Open MPI logo

Open MPI Development Mailing List Archives

  |   Home   |   Support   |   FAQ   |   all Development mailing list

From: Gleb Natapov (glebn_at_[hidden])
Date: 2007-08-29 10:47:27


On Wed, Aug 29, 2007 at 10:46:06AM -0400, Richard Graham wrote:
> Gleb,
> Are you looking at this ?
Not today. And I need the code to reproduce the bug. Is this possible?

>
> Rich
>
>
> On 8/29/07 9:56 AM, "Gleb Natapov" <glebn_at_[hidden]> wrote:
>
> > On Wed, Aug 29, 2007 at 04:48:07PM +0300, Gleb Natapov wrote:
> >> Is this trunk or 1.2?
> > Oops. I should read more carefully :) This is trunk.
> >
> >>
> >> On Wed, Aug 29, 2007 at 09:40:30AM -0400, Terry D. Dontje wrote:
> >>> I have a program that does a simple bucket brigade of sends and receives
> >>> where rank 0 is the start and repeatedly sends to rank 1 until a certain
> >>> amount of time has passed and then it sends and all done packet.
> >>>
> >>> Running this under np=2 always works.
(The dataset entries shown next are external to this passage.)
Computed values

perovskite BaTiO3 with 1 Ti substituting for Ba and 1 Ba vacancy per 8 formula units, most stable configuration found, stress-free, Pm symmetry by r2SCAN+rVV10 (remark: not checked against measurements) => calculated energy gap 2.0 eV
BaZrO3 in its perovskite form, (001) film at +3% biaxial strain, space group Ima2 by DD-PBE0 on r2SCAN+rVV10 geometries (remark: not checked against measurements; its symmetry isn't settled) => calculated energy gap 4.8 eV
SrHfO3 in its perovskite form, biaxially strained (001) film, ε = +3%, Pnma structure by DD-PBE0 on r2SCAN+rVV10 geometries (remark: not checked against measurements) => calculated energy gap 6.1 eV
rock salt Ga0.75Sc0.25N with In on 2.08% of the cation sites, stress-free, one quasi-random Ga35Sc12InN48 cell by r2SCAN+rVV10 (remark: the same calculation in HSE06 missed its lab check) => calculated energy gap (counting any defect levels) 2.0 eV
In-substituted wurtzite AlN (16.7% cation-site substitution), (0001) film, in-plane biaxial strain 0%, a single quasi-random Al40In8N48 configuration by r2SCAN meta-GGA (remark: the same calculation in HSE06 missed its lab check) => calculated energy gap (counting any defect levels) 3.4 eV
(Zn, Hf)-codoped w-Al0.67Sc0.33N with Zn on 8.33% and Hf on 8.33% of cation sites, stress-free, Al24Sc16Hf4Zn4N48 SQS supercell, one configuration by HSE06 hybrid DFT (remark: this method missed its lab check) => calculated energy gap (counting any defect levels) 3.4 eV
Ce-doped monoclinic ZrO2 (P21/c) with 6.25% of cation sites substituted, -1% biaxial strain relative to the polar phase's (001) plane, lowest-energy orientation for this phase, one Zr30Ce2O64 SQS cell by DFT-LDA (remark: not checked against measurements) => calculated energy gap (counting any defect levels) 2.4 eV
antipolar orthorhombic (Pbca) HfO2 with Ga on 12.5% of the cation sites and Ta on 12.5% of the cation sites, stress-free, one quasi-random Hf24Ga4Ta4O64 cell by r2SCAN meta-GGA (remark: not checked against measurements) => calculated energy gap (counting any defect levels) 4.0 eV
rock salt-type ZnO:Mg (75% of cations), stress-free, Mg36Zn12O48 SQS supercell, one configuration by HSE06 on r2SCAN+rVV10 geometries (remark: this method missed its lab check) => calculated energy gap (counting any defect levels) 4.9 eV
P42/nmc-phase HfO2 with 6.25% La and 6.25% Y cation substitution, compensated by vacancies on 3.12% of the O sites, stress-free, Hf28La2Y2O62 SQS supercell, one configuration by HSE06 on r2SCAN+rVV10 geometries (remark: not checked against measurements; the tetragonal cell is distorted, and is tetragonal only on average) => calculated energy gap (counting any defect levels) 5.9 eV
Pca2₁ ZrO2 with La on 12.5% and Ta on 12.5% of the cation sites, stress-free, Zr24La4Ta4O64 SQS supercell, one configuration by r2SCAN+rVV10 (remark: not checked against measurements; the polar phase is strongly distorted) => calculated energy gap (counting any defect levels) 4.1 eV
the 180° domain wall on (100) in polar orthorhombic (Pca21) ZrO2, with the tetragonal pattern reversed and the polar layers in register, at -2% biaxial strain across the polar axis by r2SCAN+rVV10 (remark: not checked against measurements) => calculated energy gap (of a single domain, on the supercell's k-mesh) 4.4 eV, calculated energy gap (with the walls, on the supercell's k-mesh) 4.2 eV, valence band maximum relative to that of a single domain 0.11 eV, change in conduction band minimum from the single-domain value -0.08 eV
[DFT (r2SCAN)] Pt1 V8 in I4/mmm, No. 139, (101) surface, 5.7 Å slab: work function = 3.83 eV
DFT results

At the GGA-PBEsol level, a rhombohedral Sn2SSe(11-20) slab [R-3m] (4.2 Å thick layer) (remark: doubtful: it includes the strain energy of another functional's geometry) shows an E_surf of 0.21 J/m².

At the GGA-PBEsol level, the (001) surface of stishovite (SiO2) [P42/mnm] (12.1 Å film) shows an E_surf of 2.90 J/m². Experiment gives SiO2 (phase not stated) a mean surface energy of 0.287 J/m².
Calculated properties

Formula  Space group  System  Functional  Remark  Result
Pt3CoFe2  No. 10  -  DFT (PBEsol)  -  electronic density of states near the Fermi level (within about 0.2 eV) 0.848 states/eV per atom; spin polarization near the Fermi level -53.24 %; Voigt–Reuss–Hill shear modulus 109.8 GPa; E_VRH 285.1 GPa; maximum local spin moment 2.941 μ_B; Poisson's ratio (Hill) 0.298
GdPt2In  P63/mmc  (10-10) surface, 11.8 Å film  MACE-MPA-0 (machine-learned potential)  -  surface energy 1.5 J/m^2
TeSe2  -  2D sheet  hybrid DFT (HSE06)  -  theoretical width of the largest electronic gap close to EF 0.921 eV; theoretical HOMO-LUMO energy gap ΔEHL 0.921 eV
Ti2MgO4  No. 141  Mn dopant on a Ti site, 1 in 8  hybrid DFT (HSE06)  doubtful: the cell isn't fully relaxed  energy of substitution 1.5 eV
In4NAs3  P21  -  DFT (PBEsol)  -  lattice parameter a 7.093 Å; b-axis lattice constant 7.050 Å; lattice constant c 7.113 Å
Pb5SSe2Te2 (0 1 0) surface  No. 107  9.3 Å film  HISS  doubtful: it includes the strain energy of another functional's geometry  surface energy 0.2 J/m^2
tavorite-type NiLiSO4F  -  -  DFT (r2SCAN)  -  maximum local spin moment 1.731 μ_B
Cu2ZnSnS4  I-42m  Mn substituting for Sn, 1 in 4  DFT (r2SCAN)  -  theoretical width of the largest electronic gap close to EF 0.244 eV; theoretical HOMO-LUMO energy gap ΔEHL 0.000 eV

However, when I run with greater
> >>> than 2 using only the SM btl the program usually hangs and one of the
> >>> processes has a long stack that has a lot of the following 3 calls in it:
> >>>
> >>> [25] opal_progress(), line 187 in "opal_progress.c"
> >>> [26] mca_btl_sm_component_progress(), line 397 in "btl_sm_component.c"
> >>> [27] mca_bml_r2_progress(), line 110 in "bml_r2.c"
> >>>
> >>> When stepping through the ompi_fifo_write_to_head routine it looks like
> >>> the fifo has overflowed.
> >>>
> >>> I am wondering if what is happening is rank 0 has sent a bunch of
> >>> messages that have exhausted the
> >>> resources such that one of the middle ranks which is in the process of
> >>> sending cannot send and therefore
> >>> never gets to the point of trying to receive the messages from rank 0?
> >>>
> >>> Is the above a possible scenario or are messages periodically bled off
> >>> the SM BTL's fifos?
> >>>
> >>> Note, I have seen np=3 pass sometimes and I can get it to pass reliably
> >>> if I raise the shared memory space used by the BTL. This is using the
> >>> trunk.
> >>>
> >>>
> >>> --td
> >>>
> >>>
> >>> _______________________________________________
> >>> devel mailing list
> >>> devel_at_[hidden]
> >>> http://www.open-mpi.org/mailman/listinfo.cgi/devel
> >>
> >> --
> >> Gleb.
> >> _______________________________________________
> >> devel mailing list
> >> devel_at_[hidden]
> >> http://www.open-mpi.org/mailman/listinfo.cgi/devel
> >
> > --
> > Gleb.
> > _______________________________________________
> > devel mailing list
> > devel_at_[hidden]
> > http://www.open-mpi.org/mailman/listinfo.cgi/devel
>
> _______________________________________________
> devel mailing list
> devel_at_[hidden]
> http://www.open-mpi.org/mailman/listinfo.cgi/devel

--
			Gleb.